I'm looking for a formula that would work to elevate my students' grades. What I'm trying to say is when the minimum score gotten by my student is $0$ and the maximum is $42$, I want to convert them proportionally to the new range I.e. from
$$0\leq x \leq 42$$
to
$$80\leq x \leq 91$$ ?
I expect something like this happens:
$$\begin{align} 0&\rightarrow80\\ 20&\rightarrow81\\ 43&\rightarrow82\\ 54&\rightarrow83\\ 79&\rightarrow85\\ 85&\rightarrow87\\ 92&\rightarrow88\\ 100&\rightarrow91\\ \end{align}$$
Another example if I want to convert numbers from $[70,\,100]$ to $[80,\,91]$:
$$\begin{align} 70&\rightarrow80\\ 79&\rightarrow83\\ 80&\rightarrow84\\ 85&\rightarrow86\\ 90&\rightarrow88\\ 91&\rightarrow88\\ 97&\rightarrow90\\ 100&\rightarrow91\\ \end{align}$$
Mind you, the rows of numbers up there are just the picture, and it would be even more useful if the proportional depends on the original minimum and maximum input, since suppose if the minimum is $90$ and maximum is $100$, it has the different proportional rate to the previous range into the range I want, i.e. $80$ to $91$.

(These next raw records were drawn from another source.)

SnSi5 (P21/m), +2% biaxial strain in the (001) plane
functional: DFT (LDA)
volume: 22.5 Å³ per atom

WNiSi (Amm2), at 3 GPa
functional: PET-OMAD-S (machine-learned potential)
volume: 12.0 Å³ per atom

monoclinic Cs3TbV2O8 (P21/m)
functional: PBE+U
volume: 20.1 Å³ per atom

Ga2SeS (R3m)
functional: PBE+D3(BJ)
volume: 23.0 Å³ per atom

rhombohedral Bi7Sb (R3m)
functional: DFT-PBE
volume: 36.4 Å³ per atom

rhombohedral KSbO2 (R-3m)
functional: SevenNet-0 (machine-learned potential)
volume: 17.0 Å³ per atom

WC-type VN, at 9 gigapascals
functional: BLYP
volume: 8.7 Å³ per atom
experimental value: VN (Fm-3m) at ambient pressure: volume = 8.79 Å³/atom (diffraction)

In3P2As (I-4m2), +1.6% biaxial strain in the (100) plane
functional: DFT-r2SCAN
volume: 27.2 Å³ per atom

alpha-Si3N4 (P31c)
functional: DFT-PBE
volume: 10.7 Å³ per atom
experimental value: volume = 10.49 Å³/atom (diffraction)

3C-SiC (F-43m), under uniaxial strain of -2.4% in the [001] direction
functional: Tersoff (force field)
volume: 9.7 Å³ per atom
experimental value: unstrained SiC (F-43m): volume = 10.35 Å³/atom (diffraction)

orthorhombic ZnGeN2 (Ima2)
functional: PET-OMat-S (machine-learned potential)
volume: 13.8 Å³ per atom
experimental value: ZnGeN2 (Pna21): volume = 11.40 Å³/atom (diffraction)

MgZnO2 (P3m1), +3.6% biaxial strain in the (0001) plane
functional: DFT-PBE
volume: 12.6 Å³ per atom

PbZrO2Se (P4/mmm), at 6 GPa
functional: PET-OMat-S (machine-learned potential)
volume: 18.2 Å³ per atom

monoclinic GeSi2O6 (C2), ε_biax = -0.75% in the (100) plane
functional: DFT-PBE
volume: 13.5 Å³ per atom

orthorhombic PtPdSn8 (C222), under uniaxial strain of -1% in the [100] direction
functional: DFT-PBE
volume: 24.6 Å³ per atom

monoclinic TiSnS4 (Pc), ε_biax = +1.2% in the (001) plane
functional: DFT (LDA)
volume: 18.7 Å³ per atom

The best formula I could think of is this:
$$f(x) = \begin{cases} 80, & x \le 0, \\[6pt] 80 + \displaystyle\frac{11}{42}\,x, & 0 < x < 42, \\[10pt] 91, & x \ge 42. \end{cases}$$
but that's not fair since I have tested it on Google Spreadsheet that some elements in the domain interval have the same $y$ value mapped to. If it is possible, perhaps not a piecewise function. Is there a better way?
In some way, I'm thinking of a proportion formula just like when I wish to find the length of an unknown triangle with the known information lengths from another triangle that is "similar" to it, but how to apply it as one formula for all cases?